I got off (out?) a few kilometers south of the Nkhotakota, at the juncture of a dirt road leading down to the lake. I didn’t bother trying to make my way to the side door. Instead, I clambered over my seat and fell awkwardly out the opened back door, much to everyone’s amusement. The dirt road led down to a lodge where I intended to spend the night. Don had told me about it and a nearby village nearby which he thought had potential for the video.
I walked for forty-five minutes down the road, a few times encountering little kids who greeted me with waves and big smiles. (The kids here are so alive and beautiful I can hardly believe it.) The day was warm and breezy. I felt good.
The village proved too far to be practical, but the lodge compound was wonderful–staffed with typical Malawians, uncommonly gracious and friendly people, and situated among palm trees on a sandy beach looking out across the blue waters of the lake to the distant hills of Mozambique. All this I could see from the window of my room which was large and airy, with three beds, tile floors and bathroom, and a twelve foot ceiling. There was a refrigerator and an electric pot to make tea or coffee. In short, the place had everything, including what is probably the most wondrous and welcome invention in the history of the human race: a shower with real hot water.

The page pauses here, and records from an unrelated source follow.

First-principles data

When the gas-phase reaction Ru(EtCp)Me(CO)2 + NH3 → RuMe(NH2)(CO)2 + EtCpH is calculated with transition-state theory on CCSD(T)//PBE0-D3(BJ) (remark: not checked against measurements; the saddle lies below the separated products; the barrier from the reactants' complex may be much higher), the base-10 logarithm of the per-molecule reaction rate in s⁻¹ at 200 °C and p(co-reactant) = 100 Pa is -16.6, the base-10 logarithm of the per-molecule reaction rate in s⁻¹ at 300 °C and p(co-reactant) = 100 Pa is -13.4 and the base-10 logarithm of the per-molecule reaction rate in s⁻¹ at 400 °C and p(co-reactant) = 100 Pa is -11.1. We ran transition-state theory on CCSD(T)//PBE0-D3(BJ) on the gas-phase reaction Se(SiMe3)2 + H2O → Se(SiMe3)(OH) + SiHMe3 (remark: not checked against measurements; the barrier from the reactants' complex may be much higher) and found that its base-10 logarithm of the per-molecule reaction rate in s⁻¹ at 200 °C and p(co-reactant) = 100 Pa is -41.1, its base-10 logarithm of the per-molecule reaction rate in s⁻¹ at 300 °C and p(co-reactant) = 100 Pa is -33.4 and its base-10 logarithm of the per-molecule reaction rate in s⁻¹ at 400 °C and p(co-reactant) = 100 Pa is -27.9. We ran transition-state theory on ωB97M(2)//PBE0-D3(BJ) on the gas-phase reaction Mo(NtBu)2(StBu)2 + H2 → Mo(NtBu)2H(StBu) + tBuSH (remark: not checked against measurements) and found that its base-10 logarithm of the per-molecule reaction rate in s⁻¹ at 200 °C and p(co-reactant) = 100 Pa is -10.8, its base-10 logarithm of the per-molecule reaction rate in s⁻¹ at 300 °C and p(co-reactant) = 100 Pa is -8.2 and its base-10 logarithm of the per-molecule reaction rate in s⁻¹ at 400 °C and p(co-reactant) = 100 Pa is -6.4. When the gas-phase reaction SiHMe3 + H2O → SiMe3(OH) + H2 is calculated with transition-state theory on CCSD(T)//PBE0-D3(BJ) (remark: not checked against measurements; the barrier from the reactants' complex may be much higher), the base-10 logarithm of the per-molecule reaction rate in s⁻¹ at 200 °C and p(co-reactant) = 100 Pa is -15.4, the base-10 logarithm of the per-molecule reaction rate in s⁻¹ at 300 °C and p(co-reactant) = 100 Pa is -12.2 and the base-10 logarithm of the per-molecule reaction rate in s⁻¹ at 400 °C and p(co-reactant) = 100 Pa is -10.0. When the gas-phase reaction TeMe2 + H2O → TeMe(OH) + CH4 is calculated with transition-state theory on ωB97M-V//PBE0-D3(BJ) (remark: not checked against measurements; the barrier from the reactants' complex may be much higher), the base-10 logarithm of the per-molecule reaction rate in s⁻¹ at 200 °C and p(co-reactant) = 100 Pa is -25.6, the base-10 logarithm of the per-molecule reaction rate in s⁻¹ at 300 °C and p(co-reactant) = 100 Pa is -20.6 and the base-10 logarithm of the per-molecule reaction rate in s⁻¹ at 400 °C and p(co-reactant) = 100 Pa is -17.1. When the gas-phase reaction Sr(C5Me5)2 + NH3 → Sr(C5Me5)(NH2) + C5Me5H is calculated with transition-state theory on r2SCAN-D4//PBE0-D3(BJ) (remark: not checked against measurements; the saddle lies below the separated products; the barrier from the reactants' complex may be much higher), the base-10 logarithm of the per-molecule reaction rate in s⁻¹ at 200 °C and p(co-reactant) = 100 Pa is -4.3, the base-10 logarithm of the per-molecule reaction rate in s⁻¹ at 300 °C and p(co-reactant) = 100 Pa is -2.0 and the base-10 logarithm of the per-molecule reaction rate in s⁻¹ at 400 °C and p(co-reactant) = 100 Pa is -1.3. We ran transition-state theory on ωB97M(2)//PBE0-D3(BJ) on the gas-phase reaction Ga(acac)3 + H2O → Ga(OH)(acac)2 + Hacac (acac: acetylacetonato) (remark: not checked against measurements; a lower saddle may have been missed; the barrier from the reactants' complex may be much higher) and found that its base-10 logarithm of the per-molecule reaction rate in s⁻¹ at 200 °C and p(co-reactant) = 100 Pa is -7.1, its base-10 logarithm of the per-molecule reaction rate in s⁻¹ at 300 °C and p(co-reactant) = 100 Pa is -5.5 and its base-10 logarithm of the per-molecule reaction rate in s⁻¹ at 400 °C and p(co-reactant) = 100 Pa is -4.3. When the gas-phase reaction AsCl3 + HF → AsFCl2 + HCl is calculated with transition-state theory on ωB97M(2)//PBE0-D3(BJ) (remark: not checked against measurements; the barrier from the reactants' complex may be much higher), the base-10 logarithm of the per-molecule reaction rate in s⁻¹ at 200 °C and p(co-reactant) = 100 Pa is -8.8, the base-10 logarithm of the per-molecule reaction rate in s⁻¹ at 300 °C and p(co-reactant) = 100 Pa is -6.7 and the base-10 logarithm of the per-molecule reaction rate in s⁻¹ at 400 °C and p(co-reactant) = 100 Pa is -5.2. We ran transition-state theory on ωB97M-V//PBE0-D3(BJ) on the gas-phase reaction Y(OMe)3 + H2O → Y(OH)(OMe)2 + MeOH (remark: not checked against measurements; the saddle lies below the separated products; the reactants first form a complex; the barrier from the reactants' complex may be much higher) and found that its base-10 logarithm of the per-molecule reaction rate in s⁻¹ at 200 °C and p(co-reactant) = 100 Pa is 6.8. When the gas-phase reaction RhCp(chd) + NH3 → Rh(NH2)(chd) + CpH (chd: 1,3-cyclohexadiene) is calculated with transition-state theory on CCSD(T)//ωB97M-V (remark: not checked against measurements; the saddle lies below the separated products; the barrier from the reactants' complex may be much higher), the base-10 logarithm of the per-molecule reaction rate in s⁻¹ at 200 °C and p(co-reactant) = 100 Pa is -16.7, the base-10 logarithm of the per-molecule reaction rate in s⁻¹ at 300 °C and p(co-reactant) = 100 Pa is -13.4 and the base-10 logarithm of the per-molecule reaction rate in s⁻¹ at 400 °C and p(co-reactant) = 100 Pa is -11.1. We ran transition-state theory on PBE0-D3(BJ) on the gas-phase reaction Co(acac)(cod) + H2 → CoH(cod) + Hacac (acac: acetylacetonato, cod: 1,5-cyclooctadiene) (remark: not checked against measurements; the saddle lies 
{"formula": "Li4S3OH4", "sg": "No. 6", "xc": "r2SCAN", "remark": "doubtful: the cell and its end members may not have kept one structure", "mixing energy relative to LiOH and LiSH in the Ama2 structure [meV/atom]": 23.76}
{"formula": "Li2SOH2", "sg": "No. 31", "xc": "LDA", "remark": "doubtful: it includes the strain energy of another functional's geometry", "mixing energy relative to LiOH and LiSH in the Ama2 structure [meV/atom]": 23.61}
Computed values

According to HSE06-D3(BJ)//r²SCAN+rVV10, the reaction SiHCl3(g) → SiHCl2* + Cl* (dissociative adsorption) at two neighbouring atoms of a step's edge (bare Si and bare Si) on stepped (0001̄) surface of 4H-SiC (bilayer step height), all other surface sites capped by H (2.62 nm² slab cell) (remark: not checked against measurements; a structure isn't fully relaxed; its electronic state is in doubt) has an adsorption energy prior to reaction, negative for binding of -0.56 eV and an E(product) − E(separated reactants) of -3.59 eV.
According to DFT-r2SCAN, an O atom (bonded to 1 In, 1 Ga and 1 Zn at 1.83 to 2.12 Å) in low-density amorphous InGaZnO₄ (4.75 g/cm³) (pristine, quenched model 8) (remark: such values missed their lab check; a learned potential made the glass) has a NQCC C_Q for ¹⁷O of 5.11 MHz and a quadrupole asymmetry parameter η of 0.48.
According to RPBE on r²SCAN geometries, Pd substituting for Ta in amorphous TaN (sample mean, one value per site) (remark: not checked against measurements; a learned potential made the glass; some hops end in hardly any well; sites were chosen for an easy hop of the host's atom) has a migration barrier into a neighboring Ta vacancy of 0.17 eV.
At the DFT-r2SCAN level, H interstitial in amorphous In-Ga-Zn-O (In:Ga:Zn = 3:1:2) (charge: +1, species: hydroxyl, metal neighbors of O: Zn 2.01 Å, Ga 2.04 Å, Zn 2.23 Å, H to next O: 1.75 Å) (remark: a learned potential made the glass; this method's wavenumbers just missed their lab check) shows a ν_O-H (harmonic) of 3270 1/cm, a R_O-H of 0.987 angstrom and a H Bader charge of 0.61 e.
According to DFT-PBEsol, Si on Ru's site paired with one Ru vacancy in Ru₂Si in #62 (remark: the same calculation in r2SCAN missed its lab check on diffusion in compounds; a lower path may exist) has an activation enthalpy for diffusion parallel to c, ΔHf + ΔHm, at stoichiometry and 300 °C of 4.07 eV.
According to r²SCAN-D4//ωB97X-D3(BJ), the vapor-phase elimination of atomic F from SiFCl₂ to give SiCl₂ (remark: not checked against measurements) has an energy required to break the bond at T = 0 K of 4.89 eV.
According to HSE06-D3(BJ)//r²SCAN+rVV10, the etch step (*O)2(*SiH)SiH + HCl(g) → (*O)(*SiH)SiHCl + *OH (HCl breaking the Si-O back bond; O inserted in two of its back bonds) on Si(100)(2×1) with two H atoms per dimer (one on each Si) (periodic slab with a lateral area of 1.18 nm²) (remark: not checked against measurements) has a pre-reaction adsorption energy (negative = favorable) of -0.31 eV and an energy change on forming the product from the separated reactants of -0.14 eV.
At the CCSD(T)//ωB97X-D3(BJ) level, gaseous Nb(O)Me (name: methyloxoniobium) (remark: not checked against measurements) shows an ionization energy without geometry relaxation of 7.33 eV, a first adiabatic ionization energy of 7.31 eV and an EA (vertical) of 1.04 eV.
According to DFT-PBEsol, Cl substituting for Ni at the metastable form of the coincidence interface of Si-terminated NiSi2(111) with O-terminated α-quartz SiO2(0001) (A = 0.88 nm² per solute, coincidence lattice of 7:4 surface meshes, azimuthal rotation 19.1°, SiO₂ strained by 2.4% and 2.4%) (remark: not checked against measurements; an idealized interface, with no sites tried inside the SiO2; the partner has distorted; the clean interface may be only metastable; a lower, rearranged form isn't counted; the solute relaxes over 1 Å off that site) has an E_seg at the most stable segregation site, relative to a substitutional site in bulk NiSi₂ (negative if bound) of -4.88 eV.
At the LAK on r²SCAN geometries level, an O atom (bonded to 3 In and 1 Zn at 2.06 to 2.27 Å) in amorphous In-Ga-Zn oxide (In:Ga:Zn = 3:2:1) (defect-free, quenched sample 2) (remark: such values missed their lab check; a learned potential made the glass) shows a NQCC C_Q for ¹⁷O of 2.45 MHz.
According to LAK ΔSCF on r²SCAN geometries, an O atom (neighbours Ga at 1.80 Å (which has 4 O), Zn at 2.08 Å (4 O), In at 2.12 Å (5 O)) in amorphous 4:2:3 indium-gallium-zinc oxide (pristine, quenched model 6) (remark: not checked against measurements; a learned potential made the glass) has an O 1s binding energy relative to the average for oxygen in the defect-free film of 0.26 eV.
At the transition-state theory on PBEsol level, an isolated Ti adatom on 2 ML of pseudomorphic Ti on Ta(110) (remark: not checked against measurements; the added element's arrangement is assumed; only a scale, as the barrier is under 3 kT) shows a rate constant k_hop(400 °C) per path, second easiest direction of 7e+10 s⁻¹.
According to B2GP-PLYP-D3(BJ)//ωB97X-D3(BJ), gaseous MoOCl(NEtMe) (name: chloro(ethylmethylamido)oxomolybdenum) (remark: the singlet is spin-contaminated, so the true gap may differ much; a ground state's spin is unsure) has a singlet energy relative to the triplet (without ZPE) of 0.09 eV.
According to RPBE//r²SCAN+rVV10, the ligand transfer F* + SiCl4 → Cl* + SiFCl3, which hands Cl to a top Ga atom (originally bonded to 3 F and 2 O) on fluorinated beta-Ga₂O₃(010), 11.6 F/nm² (lateral cell area of 1.37 nm²) (remark: not checked against measurements; the surface is metastable, as it has a lower form) has a pre-reaction adsorption energy, negative for a bound state of 0.68 eV and an E(adsorbed products) − E(separated reactants) of 0.51 eV.
At the rev-vdW-DF2 on r²SCAN+rVV10 geometries level, the reaction P-O + NH3 → P-NH2 + H-O of one molecule with one P-O bond in BPSG (Si₂₈B₆P₄O₇₅ model, Si:B:P = 14:3:2) (for a representative 1.58 Å bond between the P under attack (bound to 4 O) and the leaving-group O (bound to 1 B and 1 P, bond angle 140°)) (remark: barely checked against measurements; the glass is a bond-switching model; other bonds change too; probably about 0.2 eV too low, to judge by coupled cluster on molecules) shows an ETS (vs. free gas + empty glass) of 1.57 eV.
According to rev-vdW-DF2, the reaction hfac* → CF3C(O)CC(CF3)O* + H* on Rh(211) (hfac: hexafluoroacetylacetonate) (remark: this method missed its lab check) has a transition-state energy relative to the adsorbed reactant of 0.95 eV.
At the LAK on r²SCAN geometries level, an O atom (bonded to 2 In and 2 Zn; 3.45 Å from the defect) at interstitial H (charge -1; as a hydroxyl; nearest metals Zn at 2.6 Å, In at 2.7 Å, In at 2.8 Å, Zn at 2.9 Å and Zn at 2.9 Å) in amorphous indium zinc oxide with an atomic In:Zn ratio of 1:3 (remark: such values missed their lab check; a learned potential made the glass; it may ionize in a larger cell; metals trap two of the electrons, and in HSE06 such forms are almost never as stable as charge +1) shows a NQCC C_Q for ¹⁷O of 1.99 MHz.
According to r²SCAN+rVV10, Mg/Hf co-doped rocksalt Al₀.₆₇Sc₀.₃₃N with 2.08% Mg and 2.08% Hf on the cation sites (stress-free, Al₃₀Sc₁₆HfMgN₄₈ SQS supercell, one configuration) (remark: not checked against measurements) has a cell length a of 4.231 angstrom.
According to ωB97M-V//ωB97X-D3(BJ), gaseous Ta(OMe)2⁻ (anion of: dimethoxotantalum) (remark: a ground state's spin is unsure) has a GS spin multiplicity of 3.
According to r²SCAN ΔSCF on r²SCAN+rVV10 geometries, a C atom (bonded to 3 H and N; one of 6 alike) of intact adsorbed SiH(NMe2)3 on Ir(111) slab with a p(2×2) array of O adatoms in threefold fcc positions (¼ monolayer) (coverage 0.98 × 10¹⁴ cm⁻²) (remark: its lab check passed, but had no case like this; at best metastable, as a reacted form is lower) has a C 1s core-level binding energy (CLBE, Fermi-level reference, aligned to one measured peak) of 285.19 eV.
According to HSE06 on r²SCAN+rVV10 geometries, polar orthorhombic (Pca21) Hf0.5Zr0.5O2 with La on 6.25% of the cation sites and compensating vacancies on 1.56% of the O sites ((001) film at +2% biaxial strain, one quasi-random Hf15Zr15La2O63 cell) (remark: not checked against measurements) has a theoretical energy band gap (counting any defect levels) of 4.93 eV.
At the DFT-r2SCAN level, tantalum nitride in #187 (isostructural with WC, tensile axis [0001], superposed isotropic tensile stress held at 2 GPa, remaining stresses relaxed, stress and strain with respect to the hydrostatically expanded crystal) (remark: past the first instability in r2SCAN) shows a smallest Christoffel matrix eigenvalue ρv² over all directions at 17.5% tensile strain of 40.8 GPa and a smallest Christoffel matrix eigenvalue ρv² over all directions at 27.5% tensile strain of -44.4 GPa.
According to DFT-r2SCAN, a Zn atom (neighbours O at 1.92, 1.97 and 2.00 Å; H at 1.75 Å; nearest metal In at 2.78 Å; 1.75 Å from the defect) at an O vacancy holding one H (charge +1; as H on metal; the missing O was bonded to 2 In and 2 Zn; nearest metals Zn at 2.0 Å, Zn at 2.1 Å, In at 2.1 Å, In at 2.4 Å and Zn at 3.4 Å) in amorphous In-Zn oxide (In:Zn = 1:2) (remark: not checked against measurements; a learned potential made the glass; without the cell's charged background, about 0.2 eV higher per unit of positive charge; with the core hole its sign may differ) has an initial-state contribution to the Zn 1s binding energy shift from the average over Zn atoms in the defect-free film of 0.92 eV and a ΔEB(Zn 1s, initial state) with respect to the same site in the defect-free cell of 0.64 eV.
According to DFT-HSE06, Sn-doped tetragonal ZrO₂ (P42/nmc) with 37.5% of the cation sites substituted (stress-free, Zr₂₀Sn₁₂O₆₄ SQS supercell, one configuration) (remark: the same calculation in r2SCAN+rVV10 missed its lab check; the tetragonal cell is distorted, and is tetragonal only on average; functionals disagree widely) has a mean static dielectric constant at fixed strain of 41.0, a lowest principal static κ at fixed strain of 15.8, an intermediate principal value of the clamped static dielectric tensor of 49.6 and a highest principal static k value at fixed strain of 57.5.
According to r²SCAN+rVV10, a surface Ru atom (bonded to H, 6 Al and 4 Ru, and to Si of the adsorbate; 0.1 Å above the adsorbate-free surface's top heavy atom) beside reacted SiHCl3 (split into Cl2Si (on Ru), H (on Ru) and Cl (on Al and Ru)) on bare RuAl(110) (coverage 1.00 per nm²) (remark: other products may be lower) has a d(Ru–H) of 1.75 angstrom, a shortest Ru–Al bond length of 2.58 angstrom, a longest Ru-Al bond distance of 2.65 angstrom, a smallest bonded Ru–Ru distance of 2.95 angstrom, a Ru-Ru bond length (max) of 3.03 angstrom and a distance from surface Ru to the bonded Si atom of the adsorbate of 2.30 angstrom.
According to ωB97X-D3(BJ), the transition state of the gas-phase reaction MoOCl4 + Si(OH)(OSiH3)3 → MoO(OSi(OSiH3)3)Cl3 + HCl (singlet path; second reactant: a molecular model of a lone silanol; surface modeled: silica) has a magnitude of ν_imag of 887 1/cm and a sum of Hirshfeld charges on the atoms of the first reactant of 0.07 e.
According to r²SCAN + Boltzmann transport, α′-Ag₃In in #221 (remark: this method missed its lab check) has a phonon contribution to the electrical resistivity at 295 K of 5.67 μΩ·cm, a phonon contribution to the electrical resistivity at 373 K of 7.20 μΩ·cm and a phonon contribution to the electrical resistivity at 673 K of 13.0 μΩ·cm.
At the ωB97M-V//ωB97X-D3(BJ) level, the reaction Mo(O₂CH)₂(g) + e⁻ → Mo(O₂CH)⁺(g) + O₂CH(g) + 2e⁻ (remark: not checked against measurements) shows a thermochemical reaction threshold ΔE(0 K) of 12.21 eV.
At the r²SCAN on r²SCAN+rVV10 geometries level, an O atom (in CH3O; bonded to C, and to 3 Mo of the surface) of reacted Si(nPr)(OMe)3 (split into C5H13O2Si (on Mo) and CH3O (on Mo)) on adsorbate-free Mo(110) (coverage 0.65 × 10¹⁴ cm⁻²) (remark: other products may be lower) shows an initial-state Bader charge of O (no core hole) of -1.20 e, a Bader charge of O with the core hole (hole charge included) of -0.77 e and an increase in the adsorbate's Bader electron population with the core hole (an overestimate of the charge transfer) of 0.52.
At the LAK + Landauer transport level, substitutional Ni on the Al site at the Σ5(210)[001] symmetric tilt grain boundary of CsCl-type NiAl (2.73 solutes per nm² of boundary) (remark: the same calculation in r2SCAN missed its lab check on pure metals' clean boundaries; may not be converged) shows a solute contribution to the specific grain boundary resistance of 0.181 fΩ m², a resistance-area product of 1.03 fΩ m², an electron reflection coefficient R (mean) of 51.1 % and a G/A (Landauer) of 0.4951 ×10¹⁵ S/m².
According to r²SCAN+rVV10 on rev-vdW-DF2 geometries, one Sn atom on free-standing pristine monolayer 1H-TaS2 (remark: this method missed its lab check; noisy, as this method makes the sheet falsely magnetic) has an adsorption energy at the most stable site, relative to the isolated atom (positive = bound) of 3.54 eV and a saddle-point energy for permeation relative to the free atom of 2.61 eV.
According to LAK, an O vacancy in an W(110)/monoclinic HfO₂(010)/W(110) stack with 5.6 more O per nm² (in m-HfO₂, 3.9 Å from the outermost atomic plane of the electrode at interface 1, coordinated by 3 Hf, 9.4×10¹³ cm⁻²) (remark: one site in one model) has a number of electrons transferred from the defect to the electrode (Bader) of 1.11.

First-principles data

At the r²SCAN level, Ba$_{3}$In$_{8}$Al$_{3}$ (space group C2/m) shows a bare intraband plasma frequency ħω_p of 3.81 eV, a lowest unscreened intraband plasma energy over electric-field directions of 3.06 eV, a lowest-energy plasmon of 10.93 eV, a Q$_{LSP}$ (−ε′/ε″) at 633 nm of 0.33, an α$_{s}$ (opaque sample) of 34 % and a T$_{vis}$ of a 10 nm film of 19 %.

1. PbHgSSe (P4/mmm, No. 123): PET-OMat-S (machine-learned potential) formation enthalpy -0.22 eV atom⁻¹
2. ScCrC2 (P63/mmc): DFT-PBE (remark: doubtful: it includes the strain energy of another functional's geometry) formation enthalpy -0.41 eV atom⁻¹
3. cubic vacancy-ordered double perovskite Rb2SnI6: PBE+D3 formation enthalpy -1.25 eV atom⁻¹
4. NbPtSe2Te2 (P2/m, No. 10): vdW-DF2 (remark: doubtful: it includes the strain energy of another functional's geometry) formation enthalpy -0.18 eV atom⁻¹
5. Ge2ZrTiO8 (P-42m, No. 111): SevenNet-l3i5+D3(BJ) (machine-learned potential) formation enthalpy -2.28 eV atom⁻¹
6. GaP: RPBE+D3 formation enthalpy -0.45 eV atom⁻¹; vs measured: formation enthalpy = -102.5 kJ/mol, or -0.5312 eV/atom (zincblende, 300 K)
7. GeHf3O8 (Pmmm, No. 47): MACE-MPA-0 (machine-learned potential) formation enthalpy -3.16 eV atom⁻¹
8. ordered CdSe0.5Te0.5 (P3m1, No. 156): MS2 (remark: doubtful: it includes the strain energy of another functional's geometry) formation enthalpy -0.47 eV atom⁻¹
9. BaAg2O2 (I41/amd, No. 141): DFT-PBEsol formation enthalpy -1.16 eV atom⁻¹
10. MgSc (R-3m, No. 166): PET-OMat-S (machine-learned potential) formation enthalpy 0.02 eV atom⁻¹
11. Sc2LuAlO6 (R3, No. 146): DFT (LDA) formation enthalpy -3.79 eV atom⁻¹
12. ThO2 (P42/mnm, No. 136): DFT-r2SCAN formation enthalpy -3.97 eV atom⁻¹; vs measured: ThO2 (fluorite, Fm-3m): formation enthalpy = -1226.4 kJ/mol (298 K, combustion calorimetry)
13. NiAgCu2In2 (P-6m2): DFT-PBE formation enthalpy 0.10 eV atom⁻¹
14. Hf6Co8Ni8P7 (Fm-3m, No. 225): DFT-PBE formation enthalpy -0.75 eV atom⁻¹
15. Sb4NBr (P3m1, No. 156): DFT-PBE (remark: doubtful: it includes the strain energy of another functional's geometry) formation enthalpy 0.28 eV atom⁻¹
16. W3MoGe2Si6 (C2/m, No. 12): DFT-PBEsol (remark: doubtful: it includes the strain energy of another functional's geometry) formation enthalpy -0.36 eV atom⁻¹
17. Sr3Si2As4 (C2/c): SevenNet-l3i5 (machine-learned potential) formation enthalpy -0.84 eV atom⁻¹
18. PdMg2Zn (P4/mmm): MACE-MPA-0 (machine-learned potential) formation enthalpy -0.43 eV atom⁻¹
19. In2NCl (P3m1, No. 156): rVV10 formation enthalpy -0.19 eV atom⁻¹
20. SiZr3O8 (P-4m2, No. 115): MACE-MPA-0 (machine-learned potential) formation enthalpy -3.02 eV atom⁻¹
21. Ba2ZrTiO6 (Fm-3m, No. 225): DFT-PBE (remark: doubtful: it includes the strain energy of another functional's geometry) formation enthalpy -3.17 eV atom⁻¹
22. Ag2NiSiO4 (Pc, No. 7): PBE+U formation enthalpy -1.58 eV atom⁻¹
23. K2Ca2AsBi (P4mm, No. 99): DFT-PBE formation enthalpy -0.77 eV atom⁻¹
24. Hf2Pb3C3Sn2 (R3m, No. 160): DFT-PBEsol (remark: doubtful: it includes the strain energy of another functional's geometry) formation enthalpy 1.02 eV atom⁻¹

It took me another day and a half on minibuses to reach my destination. Once or twice the number of passengers again exceeded twenty. Another time the front passenger door wouldn’t stay shut. The problem was solved with some black electrician’s tape. On the final leg to Mzuzu we stopped at a village where a huge white sow lay foot-bound by the side of the road. Where is that pig going? I wondered. Turned out it was going into the minibus I was in. They opened the back door and several guys managed to load the struggling animal in sideways. I was sitting in the back seat and it lay directly behind me. The pig was so big the back door wouldn’t close completely and they had to tie it shut with a rope. From nose to tail the sow stretched the entire width of the minibus. Her squeals, in that confined space, were deafening. None of the other passengers seemed to mind. And, to tell you the truth, neither did I.